Los Angeles

Facing Backlash, Long Beach Nixes Temporary Homeless Shelter Plan at Community Park


Facing public backlash, the City of Long Beach Tuesday nixed its plan to open a temporary emergency homeless shelter at a community park.

The shelter was slated to open at the Silverado Park gym but faced resistance and protests from westside community members. The city earlier said it would go forward with its plan despite the backlash, but Mayor Rex Richardson on Tuesday reneged.

“I’m a mayor that listens. The community was very, very clear that the opportunity cost of taking away a gym was a burden that I didn’t feel comfortable going forward with”

The city announced the emergency shelter plan Feb. 2. It was to be open from March to the end of May.

In a letter to the community released Monday, Richardson and City Manager Tom Modica said Silverado Park was chosen because it was already one of three gyms identified as shelter opportunities during disasters like earthquakes or fires. Of the three gyms, they said, the one in Silverado Park had the best facilities.  

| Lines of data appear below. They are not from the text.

Calculated properties

According to DFT (r2SCAN), Si: the Si(001) surface with 2 Cl and 2 H added, structure f8907c has an energy from the start of -1.98 eV. According to DFT (r2SCAN), InSe: monolayer InSe with 2 O and 1 H added, and 1 In and 1 Se removed, structure b2472d has an energy from the start of -0.38 eV. According to PBEsol, CdTe: CdTe with 2 Cl added and 3 Te removed, in charge state +2, structure 270135 has an energy from the start of -0.44 eV. According to PBEsol, HfO2: monoclinic HfO2 with 1 F and 2 H added, and 1 O removed, in charge state +1, structure 2c8da3 has an energy from the start of 0.29 eV. At the PBEsol level, In2O3: In2O3 with 1 Ga, 1 Sn and 1 H added, and 2 In and 1 O removed, in charge state +2, structure adae2e shows an energy from the start of -0.68 eV. At the PBEsol level, Al2O3: α-Al2O3 with 1 C and 2 H added, structure 7e07cb shows an energy from the start of -0.03 eV. At the DFT (r2SCAN) level, MgO: MgO with 1 C and 2 H added, and 1 Mg removed, in charge state +2, structure 1e2c2c shows an energy from the start of -6.57 eV. According to DFT (r2SCAN), SiC: 4H-SiC with 3 C added, in charge state +1, structure 598f6d has an energy from the start of -1.71 eV. At the DFT (r2SCAN) level, GaN: GaN with 2 Mg, 1 O and 2 H added, and 2 Ga and 1 N removed, in charge state −1, structure 434a8d shows an energy from the start of -3.01 eV. At the DFT (r2SCAN) level, TiN: the TiN(001) surface with 2 O, 1 W and 3 H added, structure db5776 shows an energy from the start of -9.75 eV. According to DFT (r2SCAN), WS2: monolayer WS2 with 1 S and 3 H added, structure f57de7 has an energy from the start of -2.05 eV. At the DFT (r2SCAN) level, MoS2: monolayer MoS2 with 2 O and 2 H added, and 2 S removed, structure 6eaf90 shows an energy from the start of -3.71 eV. According to PBEsol, ZrO2: monoclinic ZrO2 with 1 C and 2 Si added, and 2 Zr removed, structure 7b9678 has an energy from the start of 0.40 eV. According to PBEsol, Ge: germanium with 1 B, 1 C and 1 H added, and 2 Ge removed, structure 2be6c8 has an energy from the start of 0.70 eV. According to DFT (r2SCAN), Cu: the Cu(100) surface with 1 Cu, 1 O and 1 H added, structure 645766 has an energy from the start of -1.18 eV. At the PBEsol level, Ru: the Ru(0001) surface with 1 C, 2 N and 2 H added, structure 4aa50f shows an energy from the start of -0.20 eV.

First-principles data

Crystal  Symmetry  Theory  Result
Sr5Nb5O17  Pnnm  r²SCAN  states at the Fermi level per eV per atom of its element (Sr 4d) 0.019; states at the Fermi level per eV per atom of its element (Nb 4d) 0.62; states at the Fermi level per eV per atom of its element (O 2p) 0.034
Sr3Ir4Ge4  I-43m  r²SCAN  states at the Fermi level per eV per atom of its element (Sr 4d) 0.47; states at the Fermi level per eV per atom of its element (Ir 5d) 0.67; states at the Fermi level per eV per atom of its element (Ge 4s) 0.068; states at the Fermi level per eV per atom of its element (Ge 4p) 0.42
RuTl₆O₆  R3̄, rhombohedral  r²SCAN  states at the Fermi level per eV per atom of its element (Tl 6s) 0.055; states at the Fermi level per eV per atom of its element (Tl 6p) 0.054; states at the Fermi level per eV per atom of its element (Ru 4d) 0.56; states at the Fermi level per eV per atom of its element (O 2p) 0.17
Ti2CoGe2  C2/m  r²SCAN  states at the Fermi level per eV per atom of its element (Ti 3d) 1.00; states at the Fermi level per eV per atom of its element (Co 3d) 0.93; states at the Fermi level per eV per atom of its element (Ge 4s) 0.010; states at the Fermi level per eV per atom of its element (Ge 4p) 0.13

First-principles data

Within TM, the (010) surface of FeReP (Pnma, no. 62) (7.5 Å thin film) is found to have a density of states within about 0.2 eV of the Fermi level of 0.787 states/eV per atom, a spin polarisation near the Fermi level of -14.17 % and a largest spin moment on one atom of 1.796 μB.
An As dopant on a Zn site (AsZn) in sanmartinite (WZnO4) (site fraction 1/4) was studied in r²SCAN, where its substitution energy equals 3.30 eV.
The (001) surface of AgYMg4 (Pmma, no. 51) (22.9 Å thin film) was studied in r²SCAN, where its mean distance to the nearest neighbour equals 2.846 Å, its distance between the film's outermost nuclei equals 21.03 Å and its shortest distance between two atoms equals 2.719 Å.
A neutral Sc-on-Zn antisite (site 1 of 3) in Sc4IrZn3 (P4/mmm) (32-atom cell, from the pure elements) was studied in MACE-MPA-0 (machine-learned potential), where its defect formation energy equals 1.48 eV.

DFT results

## a-InGaZnO$_4$ obtained at a quenching rate of 270 K ps⁻¹, Zn atom (bonded to 4 O at 1.93 to 2.09 Å), defect-free, quenched sample 8
LAK on r²SCAN geometries results
remark: such values missed their lab check; a learned potential made the glass
C_Q (e²qQ/h) of ⁶⁷Zn: 26.9 MHz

{"formula": "MgAlB4", "sg": "Immm", "xc": "WC", "density of states within about 0.2 eV of the Fermi level [states/eV per atom]": 0.132}
{"formula": "CdClLiSe", "sg": "R3m, no. 160", "case": "in the unit cell of LiMgSeCl", "xc": "DFT (r2SCAN)", "mean distance to the nearest neighbour [Å]": 2.478, "mean distance from the Cd site to its 4 nearest neighbours [Å]": 2.562}
{"formula": "ordered Cd0.75Zn0.25Se0.75Te0.25", "sg": "Cm, no. 8", "xc": "Stillinger-Weber (force field)", "lowest optical phonon at the zone centre (negative if imaginary) [cm⁻¹]": 65.53}
{"formula": "AgS2Sb", "sg": "Pnma, no. 62", "xc": "rVV10", "transverse speed of sound in a polycrystal [km/s]": 1.474, "elastic Debye temperature [K]": 169.7}
{"formula": "Al9Ni2Sr", "sg": "P6/mmm, no. 191", "xc": "MACE-MPA-0 (machine-learned potential)", "volume [Å³/atom]": 17.8}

At the time, the city was prioritizing the need for additional shelter beds during the cold winter weather, the mayor and city manager wrote. They said that, and the fact the shelter was only going to be open for three months, caused them to fail to do the requisite community outreach.

“We acknowledge we did not pause to consider other possible implications including the fear and misperceptions of people experiencing homelessness. We missed our community’s voices and concerns,” the said.

Miriam Sosa, a parent in the community, said she was happy about the decision to nix the plan. A shelter should still be set up, but it should be placed further away from kids, she said.

For now, the city has temporarily opened its Multi-Service Center, which can hold 60 people.

Richardson noted that his city is still under what it deemed in January as an emergency related to homelessness, meaning the need for a long-term shelter location remains a priority. During last week’s storms, he noted, a person died due to exposure to the elements.

“This could mean life and death for our communities,” Richardson said.